(Problem to work on)
From the data below, copy exactly the lines that lie between the one holding "LaAuZnSb2; No. 156; vdW-DF3-opt2; 27.5" and the one holding "BaAg<sub>2</sub>SnS<sub>4</sub> (001) (I222, no.", including both, and nothing more.

(Materials provided)
::::

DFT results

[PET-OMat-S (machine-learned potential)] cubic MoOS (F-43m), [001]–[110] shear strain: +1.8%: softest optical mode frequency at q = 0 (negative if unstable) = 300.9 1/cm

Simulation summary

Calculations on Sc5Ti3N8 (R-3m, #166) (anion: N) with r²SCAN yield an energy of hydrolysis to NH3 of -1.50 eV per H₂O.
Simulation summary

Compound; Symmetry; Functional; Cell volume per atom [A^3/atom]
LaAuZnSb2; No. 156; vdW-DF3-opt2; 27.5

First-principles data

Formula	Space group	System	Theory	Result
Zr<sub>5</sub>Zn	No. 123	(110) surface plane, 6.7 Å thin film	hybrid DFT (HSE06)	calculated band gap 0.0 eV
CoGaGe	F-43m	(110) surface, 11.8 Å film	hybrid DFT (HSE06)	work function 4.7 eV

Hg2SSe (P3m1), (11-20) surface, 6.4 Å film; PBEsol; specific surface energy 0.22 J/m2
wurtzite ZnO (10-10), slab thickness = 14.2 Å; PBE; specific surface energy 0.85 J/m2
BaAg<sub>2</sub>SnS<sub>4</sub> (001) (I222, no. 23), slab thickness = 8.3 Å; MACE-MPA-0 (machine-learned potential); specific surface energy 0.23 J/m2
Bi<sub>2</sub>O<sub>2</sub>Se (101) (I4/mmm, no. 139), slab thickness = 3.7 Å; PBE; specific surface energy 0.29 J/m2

::::

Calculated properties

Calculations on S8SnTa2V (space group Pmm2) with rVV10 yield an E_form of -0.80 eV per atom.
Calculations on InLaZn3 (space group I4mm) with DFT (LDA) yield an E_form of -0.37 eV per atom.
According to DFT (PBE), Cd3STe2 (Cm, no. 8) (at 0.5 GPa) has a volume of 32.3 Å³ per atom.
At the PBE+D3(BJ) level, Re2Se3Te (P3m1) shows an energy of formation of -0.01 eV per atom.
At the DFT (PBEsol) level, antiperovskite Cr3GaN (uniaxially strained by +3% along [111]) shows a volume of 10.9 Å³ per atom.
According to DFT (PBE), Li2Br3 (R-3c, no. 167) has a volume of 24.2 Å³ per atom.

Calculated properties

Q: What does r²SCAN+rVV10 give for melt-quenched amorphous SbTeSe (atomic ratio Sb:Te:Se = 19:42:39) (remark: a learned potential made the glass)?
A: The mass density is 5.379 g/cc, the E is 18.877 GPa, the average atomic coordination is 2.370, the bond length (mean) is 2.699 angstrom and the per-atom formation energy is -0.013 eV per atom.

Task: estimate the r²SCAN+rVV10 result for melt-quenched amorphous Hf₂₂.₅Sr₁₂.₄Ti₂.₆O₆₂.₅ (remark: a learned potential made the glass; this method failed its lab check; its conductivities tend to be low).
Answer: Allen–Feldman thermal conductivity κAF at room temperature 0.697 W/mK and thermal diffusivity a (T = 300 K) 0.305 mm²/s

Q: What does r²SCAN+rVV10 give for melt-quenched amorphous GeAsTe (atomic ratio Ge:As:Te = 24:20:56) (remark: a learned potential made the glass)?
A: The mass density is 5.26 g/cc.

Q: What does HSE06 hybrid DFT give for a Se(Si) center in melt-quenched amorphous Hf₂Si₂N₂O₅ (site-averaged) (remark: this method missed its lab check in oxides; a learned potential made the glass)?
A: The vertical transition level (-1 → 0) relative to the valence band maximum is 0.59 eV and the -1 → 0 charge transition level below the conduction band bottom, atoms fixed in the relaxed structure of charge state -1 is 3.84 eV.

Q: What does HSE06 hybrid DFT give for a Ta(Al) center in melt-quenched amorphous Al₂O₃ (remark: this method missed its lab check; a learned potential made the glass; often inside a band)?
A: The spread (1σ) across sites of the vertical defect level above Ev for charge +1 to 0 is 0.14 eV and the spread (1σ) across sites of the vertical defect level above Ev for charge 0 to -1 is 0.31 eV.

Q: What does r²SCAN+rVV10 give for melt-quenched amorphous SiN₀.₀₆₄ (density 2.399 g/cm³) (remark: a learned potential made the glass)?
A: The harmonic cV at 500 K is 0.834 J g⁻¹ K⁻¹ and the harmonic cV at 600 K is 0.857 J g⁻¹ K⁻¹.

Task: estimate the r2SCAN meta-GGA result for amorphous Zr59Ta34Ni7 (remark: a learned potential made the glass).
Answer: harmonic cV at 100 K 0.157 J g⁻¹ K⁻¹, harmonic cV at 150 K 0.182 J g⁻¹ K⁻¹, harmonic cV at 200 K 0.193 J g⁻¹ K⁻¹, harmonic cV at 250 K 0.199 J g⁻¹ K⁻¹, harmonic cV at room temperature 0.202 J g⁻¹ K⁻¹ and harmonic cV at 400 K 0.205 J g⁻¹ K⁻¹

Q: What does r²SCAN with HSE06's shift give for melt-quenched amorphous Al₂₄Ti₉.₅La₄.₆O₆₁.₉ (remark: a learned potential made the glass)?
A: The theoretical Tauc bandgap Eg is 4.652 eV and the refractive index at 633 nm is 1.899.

::::

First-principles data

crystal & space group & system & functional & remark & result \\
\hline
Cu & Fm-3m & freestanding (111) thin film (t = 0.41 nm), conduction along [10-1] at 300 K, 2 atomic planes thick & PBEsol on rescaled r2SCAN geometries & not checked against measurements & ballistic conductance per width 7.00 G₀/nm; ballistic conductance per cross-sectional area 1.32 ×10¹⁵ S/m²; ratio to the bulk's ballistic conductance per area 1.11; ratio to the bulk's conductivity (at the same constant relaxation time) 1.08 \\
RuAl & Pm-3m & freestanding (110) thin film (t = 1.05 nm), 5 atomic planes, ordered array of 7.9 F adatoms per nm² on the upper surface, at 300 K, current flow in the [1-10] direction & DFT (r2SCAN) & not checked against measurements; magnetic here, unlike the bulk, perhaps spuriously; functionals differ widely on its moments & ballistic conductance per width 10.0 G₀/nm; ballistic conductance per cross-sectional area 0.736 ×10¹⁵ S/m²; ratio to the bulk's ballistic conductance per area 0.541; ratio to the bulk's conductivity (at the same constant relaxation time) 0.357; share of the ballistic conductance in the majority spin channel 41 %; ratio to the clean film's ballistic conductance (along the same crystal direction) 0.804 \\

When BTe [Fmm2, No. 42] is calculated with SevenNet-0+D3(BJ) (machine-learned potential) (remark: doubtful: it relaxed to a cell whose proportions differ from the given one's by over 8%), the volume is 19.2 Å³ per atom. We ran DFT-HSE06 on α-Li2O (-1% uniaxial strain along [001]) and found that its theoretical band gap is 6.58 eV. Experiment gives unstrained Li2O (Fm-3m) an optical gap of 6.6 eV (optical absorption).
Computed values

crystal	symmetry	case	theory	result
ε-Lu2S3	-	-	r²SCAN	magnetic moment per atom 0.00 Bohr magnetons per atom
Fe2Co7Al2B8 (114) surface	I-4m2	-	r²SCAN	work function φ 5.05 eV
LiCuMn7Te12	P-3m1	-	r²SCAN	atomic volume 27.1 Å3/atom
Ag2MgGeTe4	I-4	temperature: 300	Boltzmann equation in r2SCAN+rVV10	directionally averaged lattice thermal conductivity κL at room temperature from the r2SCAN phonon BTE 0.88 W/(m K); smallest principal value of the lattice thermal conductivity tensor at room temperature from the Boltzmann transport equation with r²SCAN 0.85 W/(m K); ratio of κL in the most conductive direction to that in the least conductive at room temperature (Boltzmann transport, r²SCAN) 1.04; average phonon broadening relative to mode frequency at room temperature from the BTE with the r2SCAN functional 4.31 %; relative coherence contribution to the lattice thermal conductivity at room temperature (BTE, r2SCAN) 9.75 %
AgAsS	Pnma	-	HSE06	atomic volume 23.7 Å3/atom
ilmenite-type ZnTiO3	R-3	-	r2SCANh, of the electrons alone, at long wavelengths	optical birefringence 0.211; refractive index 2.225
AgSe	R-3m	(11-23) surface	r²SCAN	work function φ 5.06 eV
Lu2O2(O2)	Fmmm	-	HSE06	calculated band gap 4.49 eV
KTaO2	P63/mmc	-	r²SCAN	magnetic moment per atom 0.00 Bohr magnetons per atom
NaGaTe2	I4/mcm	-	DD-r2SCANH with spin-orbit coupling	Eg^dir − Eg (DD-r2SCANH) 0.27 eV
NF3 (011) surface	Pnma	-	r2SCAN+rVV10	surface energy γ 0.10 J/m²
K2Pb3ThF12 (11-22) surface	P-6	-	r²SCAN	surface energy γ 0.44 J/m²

::::

(Expected answer)
LaAuZnSb2; No. 156; vdW-DF3-opt2; 27.5

First-principles data

Formula	Space group	System	Theory	Result
Zr<sub>5</sub>Zn	No. 123	(110) surface plane, 6.7 Å thin film	hybrid DFT (HSE06)	calculated band gap 0.0 eV
CoGaGe	F-43m	(110) surface, 11.8 Å film	hybrid DFT (HSE06)	work function 4.7 eV

Hg2SSe (P3m1), (11-20) surface, 6.4 Å film; PBEsol; specific surface energy 0.22 J/m2
wurtzite ZnO (10-10), slab thickness = 14.2 Å; PBE; specific surface energy 0.85 J/m2
BaAg<sub>2</sub>SnS<sub>4</sub> (001) (I222, no. 23), slab thickness = 8.3 Å; MACE-MPA-0 (machine-learned potential); specific surface energy 0.23 J/m2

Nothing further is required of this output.